(YOUR OBJECTIVE): Find and copy the lines in the records beneath this task that contain the word "orthorhombic".

---

Calculated properties

When an O atom (neighbours In at 2.05 Å (which has 5 O), In at 2.06 Å (5 O), In at 2.19 Å (6 O)) in amorphous InGaZnO₄ (defect-free quenched configuration #4, spectral broadening 1 eV, measured ZnO peak used as the energy calibration standard) is calculated with r2SCAN with a full core hole (remark: such values missed their lab check; a learned potential made the glass), the X-ray absorption onset E_onset at the O K edge (0.25 Mb criterion) is 531.10 eV, the normalized first moment of the O K-edge XAS spectrum over 528–548 eV is 538.29 eV, the photon energy of the 1st of 4 absorption maxima at the oxygen K edge is 533.3 eV, the hν at the 2nd of 4 O K-edge absorption maxima is 537.6 eV, the photon energy at the 3rd of 4 O K-edge absorption maxima is 539.3 eV and the O K-edge XAS peak position (4th of 4 peaks) is 544.9 eV.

First-principles data

compound & space group & case & functional & atomic volume [A^3/atom] & experiment \\
\hline
InVO3 & Pcca & - & r2SCAN+U & 11.8 & - \\
PtSi$_2$As$_4$ & P$\bar{3}$ & - & r2SCAN+rVV10 & 21.1 & - \\
SrC$_2$ & R$\bar{3}$m & - & r2SCAN & 16.6 & SrC2 (I4/mmm): volume = 19.09 Å³/atom (diffraction) \\
Hf$_4$VC$_3$S$_2$ & P$\bar{3}$m1 & - & PBEsol & 13.4 & - \\
ErMn$_2$Si$_2$ & I4/mmm & - & r2SCAN & 15.5 & - \\
WP$_2$Se$_7$ & R$\bar{3}$m & - & r2SCAN+rVV10 & 22.4 & - \\
Au$_4$MoTe$_4$ & P1 & - & r2SCAN+rVV10 & 24.0 & - \\
Cs4WS5 & P21/m & - & r2SCAN & 41.7 & - \\
CdGa$_2$Te$_4$ & P$\bar{4}$2$_1$m & - & r2SCAN & 32.6 & CdGa2Te4 (I-4): volume = 31.32 Å³/atom (diffraction) \\
NiCu$_4$P$_3$ & Cc & no spin & r2SCAN+rVV10 & 13.3 & - \\
MnInGaAlO$_6$ & P1 & - & r2SCAN & 11.3 & - \\
K$_2$Fe$_2$TiO$_6$ & C222$_1$ & - & r2SCAN & 17.6 & - \\
BaRe$_2$O$_7$ & C2/c & - & r2SCAN & 12.6 & - \\
Cu$_3$SF & P2$_1$3 & - & r2SCAN+rVV10 & 14.0 & - \\
FeInHf$_2$O$_6$ & P2$_1$/c & - & r2SCAN+U & 13.5 & - \\
Ba2PdHfO6 & Fm-3m & - & r2SCAN & 13.6 & - \\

PET-OMat-S+D3(BJ) (machine-learned potential) run on Rb₂Na₃Br₅ in C2/m, +1% uniaxial strain parallel to [001] finished: cell volume per atom = 32.1 Å3/atom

{"compound": "cubic LiPd7", "space_group": "Fm-3m", "system": "double counting: fixed, bands: r2scan, kelvin: 600", "method": "r2SCAN+DMFT at 600 K with a fixed double counting", "magnetic ions' share of the states at the poorer edge of the gap by DMFT, taken as 0 if there is no gap or a wide band sets it [%]": 0.00}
[DFT (PBEsol)] Ga2Ca, (10-10)-oriented slab, about 8 Å thick, with indium in place of the outermost gallium (remark: doubtful): DOS within ~0.2 eV of EF = 0.541 states/eV per atom
[DFT (PBE)] rhombohedral Hf2CN (R-3m), (11-20) slab, film thickness 4.8 Å: DOS within ~0.2 eV of EF = 0.441 states/eV per atom
[DFT (PBEsol)] PdPtGeSi (Pmn21), (100) surface, 3.6 Å film: DOS within ~0.2 eV of EF = 0.581 states/eV per atom
[DFT (PBEsol)] Co2AgCu (Cm): DOS within ~0.2 eV of EF = 0.898 states/eV per atom, average vF = 2.891 10⁵ m/s, spin polarization ratio near the Fermi energy = -62.86 %, largest local magnetic moment (spin contribution) = 1.655 μB
[r2SCAN+rVV10] PdNiSi2 (Pmn21), (100) surface, 5.1 Å film: DOS within ~0.2 eV of EF = 0.351 states/eV per atom
[r2SCAN meta-GGA] orthorhombic W2Ta2CN3 (Imm2): DOS within ~0.2 eV of EF = 0.247 states/eV per atom
[BLYP] monoclinic NiPdGe2 (P2_1/m): DOS within ~0.2 eV of EF = 0.315 states/eV per atom
[DFT (PBEsol)] HfTiN2 (P-3m1), (10-10) surface, 5.3 Å film: DOS within ~0.2 eV of EF = 0.300 states/eV per atom
[DFT (PBE)] cubic NiSi2 (Fm-3m): DOS within ~0.2 eV of EF = 0.294 states/eV per atom, average vF = 6.606 10⁵ m/s
[DFT (PBE)] hexagonal Ru3Mo (P6_3/mmc), (0001) slab, film thickness 4.3 Å: DOS within ~0.2 eV of EF = 1.141 states/eV per atom
[DFT (PBEsol)] trigonal Sn2CuCo (P-3m1), (11-20) slab, film thickness 7.9 Å: DOS within ~0.2 eV of EF = 0.758 states/eV per atom
[DFT-LDA] orthorhombic Cu2Y (Imma), (1 0 0) slab, film thickness 6.4 Å: DOS within ~0.2 eV of EF = 0.738 states/eV per atom
[DFT (PBE)] D022 Ni3V, (1 0 0) slab, film thickness 7.0 Å: DOS within ~0.2 eV of EF = 1.226 states/eV per atom
[DFT-LDA] tetragonal Al2CuCo (P4/mmm), (1 1 0) slab, film thickness 8.1 Å: DOS within ~0.2 eV of EF = 0.563 states/eV per atom, largest local magnetic moment (spin contribution) = 0.000 μB
[DFT (PBEsol)] hexagonal WTiN2 (P-6m2), (11-20) slab, film thickness 8.5 Å: DOS within ~0.2 eV of EF = 0.536 states/eV per atom
[DFT-LDA] tetragonal VHfSi (P4/nmm), (1 0 0) slab, film thickness 5.4 Å: DOS within ~0.2 eV of EF = 1.057 states/eV per atom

First-principles data

TM gives In2Al5GaTe2Se2S4 (Cm, no. 8) (remark: doubtful: it includes the strain energy of another functional's geometry) an alloy formation enthalpy from the Cm parent compounds In2Al5GaTe4S4 and In2Al5GaSe4S4 of 0.260 meV atom⁻¹.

Simulation summary

r2SCAN+rVV10 run on a-SiO2, one N2 molecule, lowest-energy interstitial site of one cell, centre 3.1 Å from the nearest pristine host atom, shortest contact with the host N···O 3.07 Å (remark: not checked against measurements; a learned potential made the glass) finished: solution energy (from the free gas, negative if bound) = -0.28 eV, zero-point correction to the solution energy = 0.03 eV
Computed values

When W2Ti2N3 [I4/mmm, No. 139] is calculated with SOGGA, the V/N is 10 Å³ per atom.

When SnHf3O8 [Cmmm, No. 65] is calculated with r²SCAN, the V/N is 11 Å³ per atom.

We ran PBEsol on Ti5Co [P4/mmm] and found that its V/N is 15 Å³ per atom.

When Ru2B3 [P63/mmc] (-1% biaxial strain in the (11-20) plane) is calculated with OFR2, the V/N is 9 Å³ per atom. As measured, unstrained Ru2B3 (P63/mmc) has a volume of 9.36 Å³/atom (diffraction).

We ran r²SCAN on Zn2Rh3Y3Mg [Amm2, No. 38] and found that its V/N is 19 Å³ per atom.

When HgS [P3m1, No. 156] is calculated with PBEsol, the V/N is 26 Å³ per atom. In the lab, HgS (F-43m) shows a volume of 25.05 Å³/atom (diffraction).

We ran MACE-MPA-0 (machine-learned potential) on Eu2AgAuAs2 [P-6m2] (+2% uniaxial strain along [1-100]) and found that its V/N is 24 Å³ per atom.

When C2Si3 [Imma, No. 74] (pressure: 1.5 GPa) is calculated with PBEsol, the V/N is 12 Å³ per atom.

We ran OFR2 on Cd3Pb3S2Se4 [P-3m1, No. 164] and found that its V/N is 24 Å³ per atom.

When AuZrSb [Pnma, No. 62] is calculated with PET-MAD-S 1.6 (machine-learned potential), the V/N is 22 Å³ per atom.

We ran PBEsol on Ni4PtCo [Pm, No. 6] and found that its V/N is 11 Å³ per atom.

When UCsF6 [R-3, No. 148] is calculated with PBEsol, the V/N is 20 Å³ per atom. When it is measured, the volume is 19.58 Å³/atom (diffraction).

When SnTa [P63/mmc, No. 194] is calculated with vdW-DF-cx, the V/N is 27 Å³ per atom.

When Sn4SbAs2 [P1] is calculated with PET-OMat-S (machine-learned potential) (remark: doubtful: it relaxed to a cell whose proportions differ from the given one's by over 8%), the V/N is 32 Å³ per atom.

When In4SnSb2Se [C2] is calculated with PET-OMAD-S (machine-learned potential), the V/N is 34 Å³ per atom.

We ran PBEsol on CdNaI3 [R-3, No. 148] (biaxial ε∥ = -2%, (0001) plane) and found that its V/N is 35 Å³ per atom.

When AuAgNa2Te2 [P-6m2, No. 187] is calculated with r²SCAN, the V/N is 27 Å³ per atom.

When PS2 [C2/m, No. 12] is calculated with rev-vdW-DF2, the V/N is 21 Å³ per atom.

When CsLaSTe [R3m] (-1.2% biaxial strain in the (0001) plane) is calculated with N12, the V/N is 36 Å³ per atom.

When CrTa2Ba3O9 [P-3m1, No. 164] is calculated with r²SCAN, the V/N is 13 Å³ per atom.

When Cu2NiCo3 [P4mm, No. 99] (biaxial ε∥ = +0.5%, (001) plane) is calculated with r²SCAN, the V/N is 11 Å³ per atom.

We ran r²SCAN on Zr2VCo2Cu [P-1] and found that its V/N is 14 Å³ per atom.

When MnO [Cm, No. 8] (pressure: 2 GPa) is calculated with PET-OMat-S (machine-learned potential) (remark: doubtful), the V/N is 14 Å³ per atom. In the lab, MnO (Fm-3m) at ambient pressure shows a volume of 10.96 Å³/atom (diffraction).

We ran r²SCAN on SnSiC2 [Pmm2, No. 25] and found that its V/N is 16 Å³ per atom.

---

(SOLUTION TO THIS PROBLEM):
[r2SCAN meta-GGA] orthorhombic W2Ta2CN3 (Imm2): DOS within ~0.2 eV of EF = 0.247 states/eV per atom
[DFT-LDA] orthorhombic Cu2Y (Imma), (1 0 0) slab, film thickness 6.4 Å: DOS within ~0.2 eV of EF = 0.738 states/eV per atom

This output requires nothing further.